> [What the exercise asks]: From the data below, retype exactly the lines starting with the one that contains "Calculated properties" and ending with the one that contains "First-principles data", both included.

> [Study material]:

◇ ◇ ◇

formula & symmetry & method & result & measured \\
\hline
C15H21N2P & P-1 & r²SCAN+rVV10 & N 2p orbital occupancy per atom 4.1; occupied N 2p band centre relative to the VBM -4.28 eV & - \\
MnAg$_2$GeTe$_4$ & Pmn2$_1$ & r²SCAN+rVV10 & highest spin moment in any atom-centred sphere 4.33 Bohr magnetons; energy of the most stable non-altermagnetic spin configuration with respect to the most stable altermagnetic one -6.2 meV per magnetic atom & - \\
MnCaCs$_2$I$_6$ & P$\bar{3}$m1 & r²SCAN+U+rVV10 shifted to the HSE06 gap & E$_{onset}$ (direct absorption, α = 1/μm) 4.09 eV; calculated absorption onset energy minus bandgap 0.31 eV; E$_{onset}$ (direct absorption, α = 10/μm) 4.46 eV; direct absorption coefficient at 589 nm 0.00 per μm; maximum theoretical PV efficiency for a 0.5-micrometer-thick absorber (direct absorption only) 0.1 % & - \\
C11H8IN3O & P-1 & r²SCAN+rVV10 & atomic volume 10.7 Å³/atom & volume 11.51 Å³/atom (298 K, diffraction) \\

Computed values

Within r2SCAN+rVV10 with HSE06 band edges, interstitial Mg in Mg2CdSe3 [Cc] (in the growth that favours it most) (remark: further charges may be stable) is found to have a formation energy at the VBM for charge state +2 of -1.85 eV, a formation energy at the VBM for charge state +1 of 0.84 eV and a formation energy at the VBM for charge state 0 of 3.68 eV.

Within r2SCAN+rVV10 with HSE06 band edges, the point defect Cd_Zn in ZnCd₂MgSe₄ [I4̄] (in the growth limit that most favours this defect) is found to have a formation energy at the VBM for charge state +2 of 0.94 eV and a formation energy at the VBM for charge state 0 of 0.04 eV.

{"compound": "LiNiRhF6", "space_group": "P42nm", "method": "r2SCAN+U", "formation energy [eV per atom]": -2.31}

Hf4C3N in Cmmm, orthorhombic, +1.5% [100] uniaxial strain / PET-OMAD-S (machine-learned potential) / strain energy E_s: 3.135 meV per atom / axial stress under uniaxial loading (tensile positive): 5.554 GPa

Computed values

Formula	Space group	Functional	Remark	Result
Ru3FeY2	No. 166	r2SCAN	-	nearest neighbours (Fe–Ru) 2.61 Å; nearest neighbours (Y–Ru) 3.04 Å
Gd6TeO12	No. 148	r2SCAN	-	formation energy -3.29 eV per atom
Pt2Sc7Se2	No. 44	r2SCAN	-	mean Bader basin volume (Sc) 13.3 Å³; mean Bader basin volume (Pt) 37.3 Å³; mean Bader basin volume (Se) 29.8 Å³
Zn6RhMn	No. 187	r2SCAN	-	nearest neighbours (Mn–Zn) 2.66 Å; nearest neighbours (Rh–Zn) 2.67 Å; nearest neighbours (Zn–Zn) 2.67 Å
Sc6Co2Si	Immm	r2SCAN	metallic, and in good metals electrons carry most of the heat	bulk over shear modulus 1.93; longitudinal sound speed 6.00 km/s; transverse sound speed 3.32 km/s; mean sound speed 3.70 km/s; Debye temperature 413 K; minimum lattice thermal conductivity 0.99 W/(m K)
PtMnLi2O6	No. 5	r2SCAN	-	plasma frequency 0.67 eV; rms Fermi velocity 0.95 ×10⁵ m/s; resistivity times mean free path 108 ×10⁻¹⁶ Ω m²; lowest plasma frequency 0.52 eV; highest plasma frequency 0.85 eV; resistivity times mean free path along best axis 68.3 ×10⁻¹⁶ Ω m²
RhY2Sb	No. 11	r2SCAN	-	absorption of a small sphere in water (400 to 700 nm) 16 μm²/μm³; absorption of a small sphere in water (700 to 1350 nm) 5.0 μm²/μm³
Sn3Au4MgCa2	No. 115	r2SCAN	-	interband ε2 (3 eV) 11; interband ε2 (5 eV) 5.7
ZrYGe	No. 129	r2SCAN	-	colour CIELAB (L*) 75; colour CIELAB (a*) -3; colour CIELAB (b*) -1; colour CIELAB (C*) 4
GaSnBr5	Cc	r2SCAN+rVV10	-	nearest neighbours (Ga–Br) 2.31 Å; nearest neighbours (Sn–Br) 2.56 Å
Ti6PtSn	Pm-3	r2SCAN	-	mean Bader basin volume (Ti) 13.0 Å³; mean Bader basin volume (Pt) 28.8 Å³; mean Bader basin volume (Sn) 27.2 Å³
Sr2Pt3Al9	Cmcm	r2SCAN	-	reflectance (450 nm) 54 %; reflectance (550 nm) 54 %; reflectance (633 nm) 52 %; reflectance (650 nm) 52 %
AlIn2NaCl6	No. 164	r2SCAN+rVV10	-	electron density of states mass 1.9 m_e; effective density of conduction states at 300 K 6.8e+19 per cm³; distance to the next conduction band 0.42 eV; hole mass 1.5 m_e; hole density of states mass 7.9 m_e; effective density of valence states at 300 K 5.6e+20 per cm³
C25H24AgN8O3P	No. 1	r2SCAN+rVV10	-	electron effective mass 13.00 electron masses
AuHfB	No. 63	r2SCAN	-	states at the Fermi level per eV per atom of its element (Hf 5d) 0.43; states at the Fermi level per eV per atom of its element (Au 5d) 0.058; states at the Fermi level per eV per atom of its element (B 2p) 0.067
ZnLaSi	No. 194	r2SCAN	-	bulk modulus 81 GPa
SiMe3(OH) adsorbed on Ru(0001), with a quarter layer of O in hcp hollows (2×2), coverage 0.99 per nm², intact by r2SCAN+rVV10 → shortest interfacial O-Ru bond, adsorbate O to substrate Ru 2.22 Å, d_min(H···O) of O-H···O hydrogen bonds, adsorbate H to acceptor 2.04 Å, largest change in Si-O bond length on adsorption 0.048 Å, largest change in Si-C bond length on adsorption -0.017 Å, largest change in O-H bond length on adsorption 0.015 Å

According to rev-vdW-DF2, the reaction RuO(Cp)* → RuO* + (Cp)* on Ru(10-15) (remark: the barrier may be too low, as DFT didn't follow the whole path) has a Ru-C bond length in the transition state (breaking bond) of 2.59 Å, an imaginary frequency of the transition state (magnitude, rigid slab) of 62 cm-1, a Bader charge on the adsorbate in the transition state (net) of -0.91 e and a ZPE correction to E_a,fwd of -0.05 eV.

DFT results

When Ni5Te4 (Pmm2) is calculated with r2SCAN, the E_f is -0.18 eV atom⁻¹. When BiS₂Tl (R3̄m) is calculated with r2SCAN, the E_f is -0.49 eV atom⁻¹. We ran r2SCAN on S₃Sc₃Se (Cm) and found that its E_f is -2.15 eV atom⁻¹. We ran HSE06 on CuAuInGaTe4 (I-4) and found that its E_f is -0.38 eV atom⁻¹. When Hf₂N₁₀Sc₇Ta (P2/m) is calculated with r2SCAN, the E_f is -2.09 eV atom⁻¹. When MgPb₃S₃Se (I4̄3m) is calculated with r2SCAN+rVV10, the E_f is -0.86 eV atom⁻¹. When Cu2GaAlSe4 (Pc) is calculated with r2SCAN, the E_f is -0.66 eV atom⁻¹. We ran r2SCAN on C₃₉Si₄₁ (P4̄) and found that its E_f is -0.25 eV atom⁻¹. We ran HSE06+D3 on O₄SeTe (Pbam) and found that its E_f is -0.81 eV atom⁻¹. When YAg3Te3 (R-3) is calculated with r2SCAN+rVV10, the E_f is -0.64 eV atom⁻¹. We ran r2SCAN on As₃LiO₈ (Cmmm) and found that its E_f is -1.34 eV atom⁻¹. When TlAgS (Pbca) is calculated with r2SCAN, the E_f is -0.27 eV atom⁻¹. Measurements on TlAgS (phase not stated) find a formation enthalpy of -73.3 kJ/mol (298 K, EMF). We ran PBEsol on Sc₃Tc₁₆ZnZr₄ (P3m1) and found that its E_f is -0.24 eV atom⁻¹. We ran r2SCAN on AgH₂InP₂Sr₂ (Pmna) and found that its E_f is -0.67 eV atom⁻¹. When Ag₂Al₂Ga (R3̄m) is calculated with r2SCAN, the E_f is 0.01 eV atom⁻¹. We ran PBEsol on C₃CaMo₂ (P6₃/mmc) and found that its E_f is 0.15 eV atom⁻¹.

crystal, space group, case, method, work function φ [eV]
SrNbO3, Pnma, (001) surface, DFT (r2SCAN), 2.7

Calculated properties

Cs2KLuI6 in Fm-3m, #225; HSE06; calculated direct band gap: 4.55 eV
cubic ZnTe; HSE06; calculated direct band gap: 2.32 eV; vs expt.: band gap 2.26 eV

First-principles data

HSE gives ordered ZrS1.75Te0.25 in R3m a theoretical lowest direct bandgap of 0.760 eV, a hole effective mass (harmonic mean over directions) of 0.644 mₑ, an isotropic shear modulus μ (Hill approximation) of 27.75 GPa, a Hill-averaged Young's modulus of 68.25 GPa, a single-crystal elastic constant C11 of 77.48 GPa and a single-crystal elastic constant C12 of 22.01 GPa. rMGGAC predicts that B3 beryllium sulfide (-1% uniaxial strain along [001]) has a theoretical energy gap of 3.88 eV. In the lab, unstrained BeS (F-43m) shows a band gap of 5.5 eV. GGA-PBEsol predicts that Zn7Se4S2Te in Cm (remark: doubtful) has a direction-averaged optical dielectric constant of 7.350 and a polarization-averaged long-wavelength refractive index of 2.711. Stillinger-Weber (force field) predicts that zinc selenide (ZnSe) (+5.4% shear strain between [110] and [001]) has an E_strain of 6.426 meV per atom and a shearing stress of 1.720 GPa. HSE predicts that ordered MgGeAs0.5P1.5 in C2 (remark: doubtful: it includes the strain energy of another functional's geometry) has a MgGeP2–MgGeAs2 mixing energy (I-42d endmembers as reference) of 2.575 meV per atom. r²SCAN predicts that Ba4PI4Br in C2/m (+1.6% biaxial strain in the (100) plane, other dimensions held) (remark: without LO-TO splitting) has a highest Γ-point phonon frequency of 201 cm⁻¹. DFT-LDA gives Hf6Mo2WPd3 in Cmmm a theoretical energy gap of 0.00 eV. PET-MAD-S 1.6 (machine-learned potential) gives hcp hafnium (-1% biaxial strain in the (10-10) plane) (remark: without LO-TO splitting) a highest Γ-point phonon frequency of 120 cm⁻¹.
DFT results

Task: estimate the HISS result for missing O atom with N added, near the boundary of amorphous SiO₂ on amorphous InGaZnO₄ (depth in a-InGaZnO₄ = 3.3 Å, relative to interface 1) (remark: one site in one model; the glass itself may hold the carrier; the passivant doesn't stay bonded at the defect; includes a wider rearrangement of the stack; an unsure charge correction; its depth differs with its charge; the same calculation in HSE06 missed its lab check).
Answer: ε(+4/+1) − E_VBM, a-InGaZnO₄ 2.59 eV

Computed values

compound & space group & functional & remark & energy of mixing from In4GaSb5 and In4GaAs5 in the Imm2 structure [meV/atom] \\
\hline
In4GaSb2As3 & Cm & GGA-PBE & doubtful: it includes the strain energy of another functional's geometry & 9.708 \\
In4GaSb3As2 & #8 & DFT-LDA & - & 9.947 \\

{"compound": "baddeleyite-type hafnia", "system": "O-site vacancy, charge -1, spin 1/2, on the O site with 4 Hf at a mean 2.20 Å, about C1 symmetry, nucleus: Hf with 6 O at 2.08 to 2.26 Å, with the most spin", "method": "PBEsol on HSE06 geometries", "remark": "hardly checked against measurements for such a metal; the orbital term is left out, and may be large; the isotropic part lacks core polarization", "isotropic hyperfine coupling constant of ¹⁷⁷Hf [MHz]": -4.43, "axial hyperfine constant b of hafnium-177 with A∥ = a + 2b [MHz]": 6.29}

formula & symmetry & functional & result \\
\hline
Fe$_2$AsI$_8$ & Cm, no. 8 & r2SCAN+U+rVV10 & V$_{zz}$(As) -2.12 ×10²¹ V/m²; η of the EFG at As 0.88; unsigned quadrupole coupling constant (QCC) of As 16.0 MHz; highest As NQR frequency 8.94 MHz \\
MgCu8In3 & R3m & DFT (r2SCAN) & V$_{zz}$(Mg) -0.13 ×10²¹ V/m²; η of the EFG at Mg 0.00; unsigned quadrupole coupling constant (QCC) of Mg 0.603 MHz; highest Mg NQR frequency 0.181 MHz \\
Na$_2$Po$_5$ & C2/m, no. 12 & r2SCAN+rVV10 & V$_{zz}$(Na) 0.44 ×10²¹ V/m²; η of the EFG at Na 0.35; unsigned quadrupole coupling constant (QCC) of Na 1.12 MHz; highest Na NQR frequency 0.569 MHz \\
Ra2EuWO6 & Fm-3m & DFT (r2SCAN) & V$_{zz}$(Ra) 0.00 ×10²¹ V/m²; V$_{zz}$(W) 0.04 ×10²¹ V/m²; η of the EFG at W 0.15; V$_{zz}$(O) -0.08 ×10²¹ V/m²; η of the EFG at O 0.02; unsigned quadrupole coupling constant (QCC) of O 0.050 MHz \\
Co2TaGa & P63/mmc & DFT (r2SCAN) & V$_{zz}$(Co) -2.72 ×10²¹ V/m²; η of the EFG at Co 0.31; unsigned quadrupole coupling constant (QCC) of Co 27.6 MHz; highest Co NQR frequency 5.85 MHz; V$_{zz}$(Ta) -13.9 ×10²¹ V/m²; η of the EFG at Ta 0.13 \\
K4CuSi2O7 & P-1 & r2SCAN+U & V$_{zz}$(Cu) -4.94 ×10²¹ V/m²; η of the EFG at Cu 0.43; unsigned quadrupole coupling constant (QCC) of Cu 26.3 MHz; highest Cu NQR frequency 13.5 MHz; V$_{zz}$(Si) -3.77 ×10²¹ V/m²; η of the EFG at Si 0.56 \\
Y$_2$NiRh$_4$P$_3$ & P-4m2, no. 115 & DFT (r2SCAN) & V$_{zz}$(Y) -1.92 ×10²¹ V/m²; η of the EFG at Y 0.13; V$_{zz}$(Ni) 0.17 ×10²¹ V/m²; η of the EFG at Ni 0.00; unsigned quadrupole coupling constant (QCC) of Ni 0.669 MHz; highest Ni NQR frequency 0.334 MHz \\
RbNp(SO$_4$)$_2$ & P2$_1$/c, no. 14 & r2SCAN+U & V$_{zz}$(Rb) 1.42 ×10²¹ V/m²; η of the EFG at Rb 0.81; unsigned quadrupole coupling constant (QCC) of Rb 4.57 MHz; highest Rb NQR frequency 2.52 MHz \\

◇ ◇ ◇

> [Solved problem]:
Calculated properties

Cs2KLuI6 in Fm-3m, #225; HSE06; calculated direct band gap: 4.55 eV
cubic ZnTe; HSE06; calculated direct band gap: 2.32 eV; vs expt.: band gap 2.26 eV

First-principles data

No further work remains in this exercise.